**Task description**
Line by line, copy out the data below exactly.

Top of Data section

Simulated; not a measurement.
{"formula": "TlGaSe2", "space_group": "I4/mcm", "property": "Bader charges", "method": {"name": "r²SCAN+rVV10, with Bader's analysis of the density", "program": "our DFT code", "known_error": "In our tests on over 100 crystals, our DFT code's and VASP's mean charges of an element differed by 0.01 e in the median, and by about 0.3 e at most, in perchlorates, where our DFT code's match a calculation with all the electrons."}, "notes": ["A Bader charge is not an oxidation state: in a salt it's usually smaller, and in an alloy it also counts how the atoms share the space.", "Our own script averages the atoms' charges, and gives any maximum of the density on a bond between two like atoms of a non-metal or metalloid to those atoms.", "The values leave out spin–orbit coupling.", "The remaining notes are on the crystal's structure and ground state.", "The measured crystal that matches it was made under high pressure, and may be only metastable at normal pressure.", "Without spin–orbit coupling, a narrow gap in r²SCAN+rVV10 of a compound of Sb, Te, Hg or Tl can be too wide as well as too narrow.", "With spin–orbit coupling a gap in r²SCAN+rVV10 is usually too narrow, so it needn't be nearer the real one than the gap without."], "values": {"mean_charges_e": {"Tl": 0.58, "Ga": 1.07, "Se": -0.82}, "mean_basin_volumes_Å3": {"Tl": 26.8, "Ga": 14.2, "Se": 31.2}}, "structure": {"cell": {"a": 8.025, "c": 6.42}, "sites": [["Tl", "4a", 0, 0, 0.25], ["Ga", "4b", 0, 0.5, 0.25], ["Se", "8h", 0.1613, 0.6613, 0]], "relaxed_in": "r²SCAN+rVV10", "starting_structure": "a measured one from the Crystallography Open Database"}, "ground_state": {"method": "r²SCAN+rVV10", "program": "our DFT code", "energy_above_hull_meV_per_atom": 0, "magnetic_order": "none"}, "run_times": {"this_property": ["Our DFT code, r²SCAN+rVV10 single point with Bader charges (8 atoms, 192 k-points): 19 s on 4 vCPUs (AMD EPYC)."]}}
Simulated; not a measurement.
{"formula": "Ba3Ga5", "space_group": "Cmcm", "property": "plasma frequency and Fermi velocity", "method": {"name": "r²SCAN", "program": "The DFT code and BoltzTraP2 26.3.1", "known_error": "In our tests on 28 metals, its plasma frequencies missed the measured ones by 13% in the median and were mostly too high, most of all in the magnets Fe and FeSn, at 1.7 and 2.6 times the measured."}, "notes": ["BoltzTraP2 interpolated the bands from 574 irreducible k-points. The sums over the Fermi surface are at 300 K, without spin–orbit coupling. The plasma frequency is Drude's, unscreened. All electrons are taken to have one mean free path λ, which isn't calculated. Correlations that make electrons heavier are left out."], "caution": "The crystal's structure or ground state is in some doubt; see the notes after the results.", "values": {"plasma_frequency_eV": 2.52, "rms_fermi_velocity_1e5_m_per_s": 3.97, "resistivity_times_mean_free_path_1e-16_ohm_m2": 32.4, "lowest_plasma_frequency_eV": 1.89, "highest_plasma_frequency_eV": 3.34, "resistivity_times_mean_free_path_along_best_axis_1e-16_ohm_m2": 18.7, "resistivity_times_mean_free_path_along_worst_axis_1e-16_ohm_m2": 56.0}, "structure": {"cell": {"a": 4.483, "b": 12.894, "c": 16.111}, "sites": [["Ba", "4c", 0, 0.1414, 0.25], ["Ba", "8f", 0, 0.4336, 0.0997], ["Ga", "4c", 0, 0.8419, 0.25], ["Ga", "8f", 0, 0.1659, 0.0381], ["Ga", "8f", 0, 0.2664, 0.6057]], "relaxed_in": "r²SCAN", "starting_structure": "a guess, made by putting other elements into another crystal's structure, and relaxing or resizing it with learned potentials"}, "ground_state": {"method": "r²SCAN", "program": "dft", "energy_above_hull_meV_per_atom": 31, "magnetic_order": "none"}, "notes_on_the_results": {"notes": ["The plasma frequency is 3.34 eV along a, 2.08 along b and 1.89 along c, with a root mean square of 2.52. On their own k-mesh, these sums have 0.45 states per eV and atom at the Fermi level.", "The resistivity times λ is 18.7 × 10⁻¹⁶ Ω m² along a, 46.5 along b and 56.0 along c, with a harmonic mean of 32.4.", "The remaining notes are on the crystal's structure and ground state.", "The crystal's relaxation moved far from the starting structure."]}, "run_times": {"this_property": ["r²SCAN single point with band energies, 7 runs (16 atoms, 108 k-points): from 19 s (bands at 48 k-points) to 87 s (bands at 574 k-points) on 16 vCPUs (Intel Xeon), summing to 6.3 min.", "BoltzTraP2, band interpolation and Boltzmann transport, 4 runs (16 atoms, 9 bands): from 3 s (48 irreducible k-points) to 4 s (574 irreducible k-points) on 4 vCPUs (AMD EPYC), summing to 13 s.", "Together these used 1.7 vCPU-hours."]}}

Bottom of Data section

**Answer space**
Simulated; not a measurement.
{"formula": "TlGaSe2", "space_group": "I4/mcm", "property": "Bader charges", "method": {"name": "r²SCAN+rVV10, with Bader's analysis of the density", "program": "our DFT code", "known_error": "In our tests on over 100 crystals, our DFT code's and VASP's mean charges of an element differed by 0.01 e in the median, and by about 0.3 e at most, in perchlorates, where our DFT code's match a calculation with all the electrons."}, "notes": ["A Bader charge is not an oxidation state: in a salt it's usually smaller, and in an alloy it also counts how the atoms share the space.", "Our own script averages the atoms' charges, and gives any maximum of the density on a bond between two like atoms of a non-metal or metalloid to those atoms.", "The values leave out spin–orbit coupling.", "The remaining notes are on the crystal's structure and ground state.", "The measured crystal that matches it was made under high pressure, and may be only metastable at normal pressure.", "Without spin–orbit coupling, a narrow gap in r²SCAN+rVV10 of a compound of Sb, Te, Hg or Tl can be too wide as well as too narrow.", "With spin–orbit coupling a gap in r²SCAN+rVV10 is usually too narrow, so it needn't be nearer the real one than the gap without."], "values": {"mean_charges_e": {"Tl": 0.58, "Ga": 1.07, "Se": -0.82}, "mean_basin_volumes_Å3": {"Tl": 26.8, "Ga": 14.2, "Se": 31.2}}, "structure": {"cell": {"a": 8.025, "c": 6.42}, "sites": [["Tl", "4a", 0, 0, 0.25], ["Ga", "4b", 0, 0.5, 0.25], ["Se", "8h", 0.1613, 0.6613, 0]], "relaxed_in": "r²SCAN+rVV10", "starting_structure": "a measured one from the Crystallography Open Database"}, "ground_state": {"method": "r²SCAN+rVV10", "program": "our DFT code", "energy_above_hull_meV_per_atom": 0, "magnetic_order": "none"}, "run_times": {"this_property": ["Our DFT code, r²SCAN+rVV10 single point with Bader charges (8 atoms, 192 k-points): 19 s on 4 vCPUs (AMD EPYC)."]}}
Simulated; not a measurement.
{"formula": "Ba3Ga5", "space_group": "Cmcm", "property": "plasma frequency and Fermi velocity", "method": {"name": "r²SCAN", "program": "The DFT code and BoltzTraP2 26.3.1", "known_error": "In our tests on 28 metals, its plasma frequencies missed the measured ones by 13% in the median and were mostly too high, most of all in the magnets Fe and FeSn, at 1.7 and 2.6 times the measured."}, "notes": ["BoltzTraP2 interpolated the bands from 574 irreducible k-points. The sums over the Fermi surface are at 300 K, without spin–orbit coupling. The plasma frequency is Drude's, unscreened. All electrons are taken to have one mean free path λ, which isn't calculated. Correlations that make electrons heavier are left out."], "caution": "The crystal's structure or ground state is in some doubt; see the notes after the results.", "values": {"plasma_frequency_eV": 2.52, "rms_fermi_velocity_1e5_m_per_s": 3.97, "resistivity_times_mean_free_path_1e-16_ohm_m2": 32.4, "lowest_plasma_frequency_eV": 1.89, "highest_plasma_frequency_eV": 3.34, "resistivity_times_mean_free_path_along_best_axis_1e-16_ohm_m2": 18.7, "resistivity_times_mean_free_path_along_worst_axis_1e-16_ohm_m2": 56.0}, "structure": {"cell": {"a": 4.483, "b": 12.894, "c": 16.111}, "sites": [["Ba", "4c", 0, 0.1414, 0.25], ["Ba", "8f", 0, 0.4336, 0.0997], ["Ga", "4c", 0, 0.8419, 0.25], ["Ga", "8f", 0, 0.1659, 0.0381], ["Ga", "8f", 0, 0.2664, 0.6057]], "relaxed_in": "r²SCAN", "starting_structure": "a guess, made by putting other elements into another crystal's structure, and relaxing or resizing it with learned potentials"}, "ground_state": {"method": "r²SCAN", "program": "dft", "energy_above_hull_meV_per_atom": 31, "magnetic_order": "none"}, "notes_on_the_results": {"notes": ["The plasma frequency is 3.34 eV along a, 2.08 along b and 1.89 along c, with a root mean square of 2.52. On their own k-mesh, these sums have 0.45 states per eV and atom at the Fermi level.", "The resistivity times λ is 18.7 × 10⁻¹⁶ Ω m² along a, 46.5 along b and 56.0 along c, with a harmonic mean of 32.4.", "The remaining notes are on the crystal's structure and ground state.", "The crystal's relaxation moved far from the starting structure."]}, "run_times": {"this_property": ["r²SCAN single point with band energies, 7 runs (16 atoms, 108 k-points): from 19 s (bands at 48 k-points) to 87 s (bands at 574 k-points) on 16 vCPUs (Intel Xeon), summing to 6.3 min.", "BoltzTraP2, band interpolation and Boltzmann transport, 4 runs (16 atoms, 9 bands): from 3 s (48 irreducible k-points) to 4 s (574 irreducible k-points) on 4 vCPUs (AMD EPYC), summing to 13 s.", "Together these used 1.7 vCPU-hours."]}}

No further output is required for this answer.